Ann Woodleif and the American Transcendentalism Web has a Walden Study Text with some explanations, annotations, and food for thought about words, phrases, and ideas in Walden.

They explain well why we need a resource like theirs:

This book is not a novel, a narrative poem, or a play; there is no clear story line, no plot line. Nor is it autobiography, although much of it is based on Thoreau’s life at Walden pond. The question of its structure has puzzled many critics, with some focusing on the cycle of the seasons as symbolic death and rebirth, and others on whether it is unified in spite of the oppositions it contains. It is not an easy book for a reader — especially a first time reader — to sort out and to find order in.

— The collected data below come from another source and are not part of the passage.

Relaxed point defects in Hf2TiO6 (P42/mnm)

Each is one defect in a periodic cell, named by the atoms that it adds and removes. Nearby atoms may have rearranged, and its site needn't be the most stable one. Unless it was free, the lattice is the bulk crystal's, which may come from another functional.

One O vacancy (Hf16O47Ti8, charge +2), loosely relaxed in r2SCAN:
71
Lattice="-9.5122 0 0 0 -9.5122 0 -4.7561 -4.7561 9.3998" pbc="T T T"
O -3.351 -8.122 0
O -6.221 -6.226 0.002
O -1.44 -6.15 -0.001
Ti -4.757 -4.761 0.001
Ti -0.019 -4.773 -0.001
O -3.372 -3.376 -0.001
O -1.466 -1.471 0
O -6.146 -1.446 0.001
O -0.842 -8.571 1.437
O -8.569 -0.85 1.437
O -5.738 -8.605 1.489
O -8.602 -5.741 1.488
O -3.88 -5.691 1.51
O -5.687 -3.887 1.513
O -0.914 -3.86 1.5
O -3.855 -0.919 1.501
Hf -2.39 -7.14 1.569
Hf -7.137 -2.394 1.568
Hf -2.422 -2.421 1.588
Hf -6.975 -6.976 1.741
Hf -9.467 -9.471 3.115
Hf -4.774 -9.514 3.129
Hf -9.512 -4.777 3.132
O -10.969 -10.974 3.152
O -6.223 -10.997 3.195
O -3.297 -8.053 3.193
O -8.001 -8.007 3.186
O -10.994 -6.226 3.194
Hf -4.719 -4.723 3.159
O -8.049 -3.3 3.194
O -3.277 -3.282 3.204
O -6.169 -6.176 3.283
Ti -2.365 -2.369 4.634
O -8.532 -10.456 4.674
O -3.786 -10.489 4.684
O -10.454 -8.534 4.675
O -5.729 -8.546 4.716
Ti -2.383 -7.141 4.699
O -8.542 -5.733 4.711
O -3.775 -5.698 4.725
O -10.485 -3.79 4.689
O -5.696 -3.779 4.726
Ti -7.137 -2.386 4.699
Ti -7.117 -7.127 4.761
O -10.931 -10.931 6.12
O -6.237 -10.983 6.206
Hf -9.473 -9.477 6.236
O -3.292 -8.057 6.206
O -8.033 -8.035 6.194
O -10.979 -6.242 6.205
O -6.214 -6.219 6.245
O -8.053 -3.296 6.206
O -3.244 -3.247 6.21
Hf -4.754 -9.534 6.268
Hf -9.526 -4.763 6.265
Hf -4.712 -4.717 6.288
Hf -11.734 -11.739 7.67
Hf -7.146 -11.897 7.831
Hf -11.891 -7.15 7.831
Hf -7.176 -7.182 7.813
O -10.493 -13.363 7.912
O -13.356 -10.498 7.908
O -8.64 -10.445 7.886
O -10.441 -8.643 7.888
O -5.671 -8.616 7.899
O -8.611 -5.675 7.899
O -5.604 -13.327 7.962
O -13.321 -5.603 7.961
O -12.873 -8.11 9.399
Ti -4.95 -4.955 9.398
Ti -9.528 -4.773 9.396

One Ti vacancy (Hf16O48Ti7, charge -4), loosely relaxed in r2SCAN:
71
Lattice="-9.5122 0 0 0 -9.5122 0 -4.7561 -4.7561 9.3998" pbc="T T T"
Ti -4.755 -9.511 0
O -6.145 -6.144 0
O -1.414 -6.139 -0.001
Ti -4.755 -4.755 -0.001
Ti 0 -4.754 0
O -8.097 -3.37 -0.001
O -6.141 -1.414 -0.001
O -5.656 -8.604 1.511
Hf -7.166 -7.165 1.53
O -8.604 -5.654 1.509
O -3.853 -5.657 1.511
O -5.658 -3.853 1.513
O -0.908 -3.855 1.511
Hf -2.346 -2.345 1.53
O -3.856 -0.906 1.509
Hf -2.353 -7.157 1.573
Hf -7.158 -2.353 1.571
O -1.006 -8.506 1.712
O -8.505 -1.004 1.714
Hf -9.513 -9.509 3.011
Hf -4.756 -9.511 3.13
Hf -9.512 -4.754 3.13
O -10.993 -10.992 3.213
O -6.175 -11.002 3.213
O -8.032 -8.029 3.212
O -3.337 -8.019 3.213
O -11.003 -6.174 3.213
O -6.22 -6.221 3.219
Hf -4.756 -4.755 3.155
O -8.021 -3.335 3.213
O -3.291 -3.29 3.218
Ti -2.377 -11.888 4.699
O -8.531 -10.491 4.715
O -3.795 -10.471 4.698
O -5.716 -8.55 4.701
O -10.492 -8.531 4.716
Ti -7.134 -7.132 4.7
Ti -2.379 -7.132 4.699
O -8.551 -5.714 4.698
O -3.774 -5.735 4.683
O -10.472 -3.795 4.701
O -5.735 -3.775 4.684
Ti -7.134 -2.377 4.699
O -10.977 -10.976 6.181
O -6.245 -10.931 6.186
Hf -9.513 -9.509 6.243
O -3.264 -8.091 6.185
O -8.047 -8.045 6.18
O -10.931 -6.246 6.186
O -6.236 -6.235 6.186
O -8.092 -3.264 6.186
O -3.276 -3.273 6.187
Hf -4.755 -9.511 6.268
Hf -9.511 -4.754 6.269
Hf -4.756 -4.754 6.388
O -5.763 -13.263 7.686
O -13.263 -5.76 7.684
Hf -7.11 -11.912 7.827
Hf -11.914 -7.108 7.825
O -10.412 -13.359 7.89
Hf -11.921 -11.92 7.869
O -13.36 -10.41 7.888
O -8.61 -10.412 7.885
O -10.414 -8.609 7.887
O -5.663 -8.611 7.889
Hf -7.102 -7.101 7.869
O -8.612 -5.662 7.888
O -8.128 -12.852 9.399
O -12.749 -12.748 9.399
O -8.123 -8.122 9.399
O -6.274 -6.273 9.399

One interstitial O atom (Hf16O49Ti8, charge -2), loosely relaxed in r2SCAN:
73
Lattice="-9.5122 0 0 0 -9.5122 0 -4.7561 -4.7561 9.3998" pbc="T T T"
Ti -4.777 -9.468 0.009
O -3.316 -8.098 0.011
O -1.391 -6.174 0.015
Ti -0.01 -4.698 0.008
Ti -9.538 -9.456 0.094
O -6.182 -6.17 0.058
Ti -4.696 -4.807 0.08
O -3.316 -3.304 0.065
O -5.728 -8.582 1.467
O -3.783 -5.708 1.481
O -8.566 -5.525 1.517
O -5.636 -3.856 1.529
O -0.899 -3.759 1.468
Hf -2.26 -2.071 1.545
O -8.568 -0.933 1.487
O -3.96 -0.92 1.518
O -1.558 -9.482 1.575
O -9.51 -7.932 1.579
Hf -2.112 -7.374 1.571
Hf -7.416 -7.228 1.553
Hf -7.093 -2.396 1.561
Hf -9.506 -9.493 3.088
Hf -4.838 -9.417 3.122
O -6.222 -6.247 3.147
Hf -4.696 -4.799 3.114
Hf -9.582 -4.656 3.125
O -3.243 -3.269 3.148
O -6.239 -10.948 3.2
O -3.291 -8.008 3.184
O -10.992 -6.198 3.183
O -8.052 -3.253 3.202
O -10.814 -11.148 3.34
O -7.846 -8.197 3.342
O -3.788 -10.474 4.617
O -10.467 -8.533 4.63
O -8.527 -5.705 4.619
Ti -7.142 -11.866 4.697
O -8.519 -10.482 4.726
Ti -7.058 -7.075 4.675

Cd -15.356 -6.717 8.357
Cs -11.356 -3.882 8.471
Cd -8.985 1.626 8.453
Se -9.717 -0.805 9.205
Se -11.013 -7.206 9.631
Se -14.285 -5.402 10.36
Al -12.76 -6.921 11.292
Se -11.934 -5.857 13.275

Cs in place of one Te atom (Al6Cd3Cs4Ga9Se27Te8Zn9, charge +1), loosely relaxed in r2SCAN+rVV10:
66
Lattice="-5.3335 4.8033 7.7774 -6.2726 3.6763 -7.8672 -8.8351 -12.2209 7.871" pbc="T T T"
Al -7.171 0.428 -4.455
Zn -5.622 3.725 -3.358
Zn -8.973 5.692 -2.694
Se -6.477 1.637 -2.478
Se -9.634 3.499 -1.768
Ga -4.627 0.353 -1.609
Te -10.481 -3.308 -1.337
Te -5.724 -1.725 -0.557
Ga -11.486 3.881 -0.285
Cs -8.944 0.007 0.018
Cs -0.078 0.064 0.055
Te -3.559 1.553 0.508
Cd -12.437 -3.29 0.625
Te -12.332 1.552 0.58
Se -7.322 3.136 1.191
Cs -9.786 -6.905 1.526
Se -13.394 -5.616 1.462
Se -7.931 -3.649 1.821
Se -10.607 5.046 1.771
Ga -14.332 1.978 2.297
Ga -5.466 2.035 2.324
Se -11.177 -1.771 2.353
Se -2.475 -1.72 2.553
Al -15.33 -4.963 2.725
Se -15.047 -0.249 2.852
Se -6.156 -0.179 2.878
Al -8.974 3.592 2.901
Al -6.22 -4.775 3.01
Se -12.452 -8.649 3.076
Se -16.174 -7.061 3.442
Al -9.578 -3.152 3.432
Se -9.766 1.432 3.449
Se -7.078 -6.956 3.53
Ga -12.469 -6.284 3.7
Zn -13.086 -1.49 3.763
Zn -4.351 -1.289 4.127
Se -4.551 3.343 4.14
Se -13.379 3.158 4.158
Se -14.146 -3.724 4.368
Se -10.562 -5.116 4.54
Zn -7.889 0.247 4.539
Se -8.03 4.846 4.73
Se -5.177 -3.571 4.829
Zn -11.557 1.692 5.08
Zn -8.738 -6.727 5.29
Se -8.887 -1.89 5.378
Ga -15.841 -2.886 5.884
Se -12.277 -0.576 5.888
Se -9.599 -8.891 6.109
Ga -14.608 -0.714 6.247
Ga -7.079 -3.213 6.267
Te -13.341 -6.878 6.361
Te -6.942 1.717 6.481
Te -17.057 -4.879 7.141
Ga -11.513 -8.388 7.443
Te -8.127 -5.332 7.364
Cs -11.5 -3.654 7.871
Cd -15.378 -6.66 8.403
Cd -8.938 1.728 8.391
Se -9.928 -0.611 9.098
Se -10.669 -7.181 9.471
Se -14.118 -5.367 10.285
Al -12.47 -6.866 11.113
Zn -16.009 -5.14 11.951
Zn -10.629 -3.428 12.27
Se -11.643 -5.592 12.953

Cs in place of one Te atom (Al6Cd3Cs4Ga9Se27Te8Zn9, charge +3), relaxed in r2SCAN+rVV10:
66
Lattice="-5.3335 4.8033 7.7774 -6.2726 3.6763 -7.8672 -8.8351 -12.2209 7.871" pbc="T T T"
Al -7.174 0.503 -4.433
Zn -9.278 5.04 -3.363
Se -6.376 1.78 -2.53
Se -9.698 3.327 -1.755
Ga -4.609 0.442 -1.607
Te -10.526 -3.204 -1.32
Te -5.72 -1.595 -0.536
Ga -11.601 3.8 -0.297
Ga -8.711 -4.619 -0.224
Cs -9.014 -0.001 0.014
Cs -0.206 0.094 0.117
Cd -12.532 -3.043 0.572
Te -12.414 1.484 0.553
Te -3.594 1.609 0.574
Se -13.539 -5.417 1.213
Se -7.407 3.017 1.246
Se -10.657 4.989 1.74
Se -7.902 -3.499 1.836
Ga -11.694 -6.468 2.349
Ga -14.353 2.012 2.311
Ga -5.558 1.902 2.377
Se -11.345 -1.714 2.479
Se -2.514 -1.67 2.574
Se -12.407 -8.72 2.828
Al -15.172 -4.848 2.88
Se -6.231 -0.281 2.949
Se -15.088 -0.219 2.861
Al -6.237 -4.911 2.977
Al -9.034 3.591 2.97
Al -9.769 -3.21 3.404
Se -7.126 -7.069 3.469
Se -9.835 1.434 3.453

Ta 11.284 10.612 0.314
N 0.352 1.375 0.476
N 5.243 6.86 0.634
N 7.808 9.722 0.557
N 3.111 4.606 0.738
Ta 3.556 8.385 0.73
N 5.777 1.319 0.873
Ta 4.41 2.865 0.933
N 0.32 5.154 1.04
Ta 7.039 5.74 1.02
N 10.28 8.904 1.123
N 3.716 10.726 1.427
Ta 6.365 8.385 1.524
N 8.868 4.814 1.604
N 2.291 6.985 1.676
Ta 2.007 0.989 1.777
N 8.03 0.799 2.128
N 0.868 10.592 2.056
N 1.488 3.065 2.238
Ta 0.895 8.402 2.169
Ta 8.93 9.87 2.303
Ta 10.182 1.094 2.356
Ta 10.055 6.692 2.351
Ta 1.978 5.203 2.526
N 4.514 8.361 2.614
N 4.081 2.403 2.756
Ta 6.261 1.521 2.901
N 6.705 6.402 2.891
N 7.178 9.211 3.258
Ta 3.847 10.134 3.301
N 6.646 3.491 3.405
Ta 8.559 4.147 3.449
N 9.923 8.341 3.504
N 9.843 2.695 3.629
N 5.047 0.167 3.75
N 3.641 5.606 3.699
Ta 0.719 2.656 3.995
N 10.063 11.012 3.964
Ta 7.901 7.456 4.139
N 2.163 8.949 4.117
Ta 1.169 10.896 4.107
N 0.953 4.732 4.247
N 9.379 5.843 4.298
Ta 5.761 5.169 4.391
Ta 3.571 7.575 4.376
N 7.267 0.948 4.747
Ta 3.856 1.748 4.654
Ta 6.729 10.251 4.994
N 4.984 8.979 5.237
Ta 10.204 9.392 5.189
Ta 9.124 1.303 5.372
N 2.922 11.13 5.424
N 11.21 1.372 5.545
N 2.214 2.737 5.472
Ta 2.773 4.798 5.521
Ta 6.435 2.783 5.6
N 4.614 3.81 5.617
N 6.634 6.522 5.64
Ta 11.012 6.123 5.727
N 0.384 7.683 5.667
N 8.278 8.905 5.662
N 8.543 3.208 5.865
Ta 8.197 5.218 6.108
N 3.647 6.56 6.263
N 4.918 1.41 6.499
Ta 1.662 9.247 6.481
Ta 4.553 10.611 6.647
Ta 1.533 1.145 6.652
N 1.176 5.158 6.88
Ta 5.054 7.827 6.932
N 9.517 6.494 7.211
N 6.505 10.248 7.202
N 10.723 9.754 7.303
Ta 8.522 9.994 7.354
N 8.589 0.803 7.477
Ta 4.173 3.204 7.597
N 3.686 9.104 7.697
Ta 8.856 2.905 7.934
Ta 6.389 1.026 7.975
N 7.566 4.665 8.026
N 1.554 7.754 8.028
N 1.791 10.812 8.049
N 10.927 2.101 8.155
N 2.411 2.269 8.182
Ta 2.771 5.931 8.18
Ta 10.67 7.861 8.173
Ta 0.865 3.692 8.286
Ta 7.905 6.618 8.562
N 6.242 7.636 8.575
Ta 10.841 11.315 8.591
N 4.548 4.813 8.74
N 8.816 8.636 8.948
N 5.202 2.119 9.25
N 10.087 4.147 9.185
Ta 2.296 9.199 9.327
Ta 6.514 3.618 9.388
Ta 1.956 0.957 9.69
N 1.676 4.872 9.686
Ta 6.896 9.241 9.786
N 6.834 11.26 9.802
N 8.156 2.484 10.01
N 3.315 7.225 9.993
N 10.865 7.083 10.12
Ta 10.331 2.331 10.318
N 9.877 11.371 10.286
N 8.311 6.073 10.417
Ta 4.519 5.643 10.646
Ta 4.672 0.2 10.739
Ta 10.169 5.208 10.928
Ta 1.522 6.644 10.952
Ta 9.13 8.007 10.989
N 5.387 9.396 11.028
N 3.163 1.882 11.1
Ta 7.924 0.706 11.231

A cell of the glass after its guest was taken out (65 N and 52 Ta atoms), relaxed in r2SCAN:
117
Lattice="11.1636 0.2478 0.2012 0.2435 11.2191 0.0495 0.196 0.0477 11.1104" pbc="T T T"
N 1.537 8.731 0.128
Ta 1.379 3.421 0.2
N 5.847 4.234 0.22
N 0.323 1.335 0.379
N 7.821 9.686 0.548
N 3.095 4.622 0.719
N 5.242 6.861 0.656
Ta 3.561 8.378 0.732
N 5.848 1.355 0.849
Ta 4.452 2.858 0.957
N 0.297 5.127 1.015
Ta 7.058 5.711 1.043
N 10.264 8.864 1.076
N 3.662 10.727 1.406
N 8.86 4.77 1.628
Ta 6.396 8.377 1.57
Ta 1.942 0.941 1.694
N 2.301 6.988 1.697
N 0.823 10.567 2.03
N 8.057 0.761 2.104
Ta 0.868 8.393 2.137
N 1.535 3.008 2.21
Ta 10.18 1.033 2.32
Ta 10.017 6.671 2.338
Ta 8.949 9.84 2.307
Ta 1.927 5.192 2.501
N 4.535 8.434 2.611
N 4.187 2.454 2.784
Ta 6.337 1.518 2.888
N 6.676 6.485 2.858
N 7.163 9.28 3.294
Ta 3.819 10.201 3.325
N 6.696 3.502 3.386
Ta 8.601 4.124 3.52
N 9.912 8.335 3.471
N 9.881 2.637 3.638
N 5.099 0.176 3.694
N 3.622 5.611 3.724
Ta 0.741 2.592 3.955
N 10.067 10.985 3.976
N 2.151 8.922 4.056
Ta 1.173 10.829 4.102
N 0.919 4.71 4.224
Ta 7.849 7.49 4.154
Ta 5.752 5.147 4.301
N 9.331 5.874 4.3
Ta 3.606 7.622 4.279
Ta 3.963 1.716 4.678
N 7.317 0.932 4.758
Ta 6.577 10.254 5.055
N 4.909 9.059 5.213
Ta 10.191 9.36 5.191
Ta 9.18 1.348 5.327
N 3.056 11.236 5.253
N 2.249 2.73 5.355
N 0.317 7.516 5.422
Ta 2.754 4.759 5.476
N 11.277 1.288 5.619
Ta 6.475 2.784 5.579
N 4.645 3.862 5.609
N 6.478 6.612 5.594
N 8.232 9.041 5.652
N 8.6 3.307 5.8
Ta 10.945 6.003 5.783
Ta 8.065 5.304 6.092
N 3.312 6.832 6.229
Ta 1.777 8.641 6.39
N 4.975 1.39 6.482
Ta 1.704 1.158 6.631
N 1.188 5.102 6.891
Ta 4.984 7.876 6.916
Ta 4.149 10.447 7.036
N 9.449 6.481 7.246
N 6.369 10.246 7.247
N 10.62 9.578 7.269
Ta 8.485 10.036 7.375
N 8.636 0.832 7.459
N 1.878 10.411 7.469
Ta 4.286 3.293 7.598
Ta 6.378 1.065 7.934
Ta 8.707 2.904 7.876
N 7.464 4.674 7.985
N 2.623 2.317 8.107
Ta 2.794 5.959 8.137
N 1.444 7.682 8.136
N 0.34 1.56 8.307
Ta 0.96 3.642 8.345
Ta 10.541 7.794 8.308
Ta 10.961 11.154 8.482
Ta 7.794 6.623 8.567
N 6.117 7.657 8.592
N 4.583 4.909 8.736
N 10.116 4.029 9.02
N 8.7 8.634 8.99
N 5.257 2.21 9.188
N 3.81 10.835 9.174
Ta 2.343 9.252 9.288
Ta 6.606 3.61 9.465
Ta 1.953 1.056 9.66
N 1.716 4.897 9.674
Ta 6.784 9.233 9.739
N 6.843 11.243 9.757
N 3.346 7.275 9.972
N 8.216 2.517 10.113
N 9.917 11.317 10.145
N 10.824 7.006 10.173
Ta 10.279 2.268 10.262
N 8.273 5.989 10.39
Ta 4.516 5.675 10.651
Ta 4.636 0.184 10.769
Ta 10.125 5.135 10.911
Ta 1.552 6.643 10.953
Ta 9.06 7.952 11.018
N 3.202 1.897 11.092
Ta 7.986 0.633 11.218
N 5.472 9.403 11.18
Ta 11.481 10.618 11.353

A cell of the glass with one added N atom (66 N and 52 Ta atoms), relaxed in r2SCAN:
118
Lattice="11.4578 0.0755 -0.0784 0.0746 11.0263 -0.0759 -0.0789 -0.076 11.0974" pbc="T T T"
Ta 6.372 7.711 0.096
Ta 4.38 5.249 0.215
Ta 10.698 4.764 0.273
N 0.262 6.579 0.333
Ta 9.752 10.115 0.299
Ta 0.816 8.6 0.47
N 8.125 8.613 0.548
Ta 5.519 2.596 0.735
Ta 3.74 8.666 0.674
N 3.776 10.635 0.771
N 6.785 0.835 0.856
N 1.605 1.593 1.02
N 6.299 5.923 1.07
N 10.457 0.984 1.18
N 1.141 4.139 1.201
Ta 9.929 7.483 1.192
Ta 8.557 1.948 1.254
Ta 8.193 5.022 1.626
N 2.425 7.819 1.835
N 5.569 8.734 1.882
N 0.997 10.01 1.897
N 6.855 3.316 2.021
N 9.832 3.749 1.955
N 3.461 5.274 2.018
Ta 1.427 6.05 1.976
Ta 2.866 3.291 2.126
Ta 5.429 10.998 2.075
N 4.191 1.704 2.181
Ta 0.08 2.517 2.167
N 9.678 9.48 2.33
Ta 2.425 0.285 2.514
Ta 7.677 8.841 2.603
N 8.593 6.953 2.785
Ta 5.597 4.86 2.885
Ta 11.007 10.936 2.989
N 8.879 1.503 3.326
Ta 10.155 5.246 3.477
Ta 1.48 8.751 3.479
N 6.674 10.256 3.614
N 7.739 4.875 3.707
N 4.271 10.742 3.74
N 0.668 6.166 3.752
N 5.431 6.549 4.035
Ta 10.298 8.076 3.973
Ta 7.325 2.781 4.054
N 2.838 3.431 4.14
Ta 5.191 8.634 4.082
N 11.316 3.58 4.17
Ta 4.498 1.904 4.277
N 1.37 10.797 4.251
Ta 1.386 1.998 4.594
N 5.438 3.777 4.734
Ta 7.569 6.844 4.721
N 3.225 8.522 4.737
N 8.522 8.79 4.733
Ta 9.964 2.048 4.96
N 9.77 6.379 5.298
Ta 7.743 10.587 5.293
Ta 1.064 4.952 5.4
N 0.522 8.385 5.374
Ta 3.156 10.53 5.364
N 6.496 1.514 5.683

Walden is a work of many gaps and contradictions, a work that seems to keep the reader off balance. Thoreau was just as interested in the process of forming ideas as he was in their final form; as Martin Bickman says, he wishes to record “volatile truths”: “Behind the structure of Walden and enacted within it, then, are two competing drives, one an immediate openness to flux, a responsiveness to a continually changing world, and the other a desire to rescue and preserve from that world something of permanent shape and beauty.” (47) Thus, for example, a chapter like “Reading” contrasts in many ways with its succeeding chapter, “Sounds.” Many chapters are paired in this way. “Economy,” then, is paired with “Where I Lived”: it speaks more of the way the entire American culture works, whereas “Where I Lived” focuses on Thoreau’s personal alternatives to the culture.  Yet it is rarely that simple, since “Economy” also has much about is personal values and activities and “Where I Lived” has much social criticism which would have been appropriate in the previous chapter.

Perhaps the most useful way to look at the form of Walden is to think of it as negotiating the cracks, not only between past and future but between all kinds of dualities: society and the individual, sounds and silence, body and spirit, form and flux, &c. As soon as you think you have him pinned down to an idea, he slips right out to play with its opposite! As Bickman says, “there are moments — moments that, with patience, receptivity, and luck, we can perceive — before spirit and matter, life and death, childhood and adulthood, flux and form split apart from each other, moments when they are not only credible to each other but embrace each other as well.” (59) It is Thoreau’s desire to create these moments, or at least arrange his words and chapters so they may spring up for his readers.

From: http://transcendentalism-legacy.tamu.edu/authors/thoreau/walden/index.html

Yes it is!! It is complex!! Thoreau was a well-educated scholar who knew Indian history and literature and religion and mythology, Greek history literature and religion and mythology, Roman history literature and religion and mythology, Chinese history literature and religion and mythology, European history literature and religion and mythology — and more.

And he used it in Walden. So be prepared for a dense read: have some tour guides and experts to help.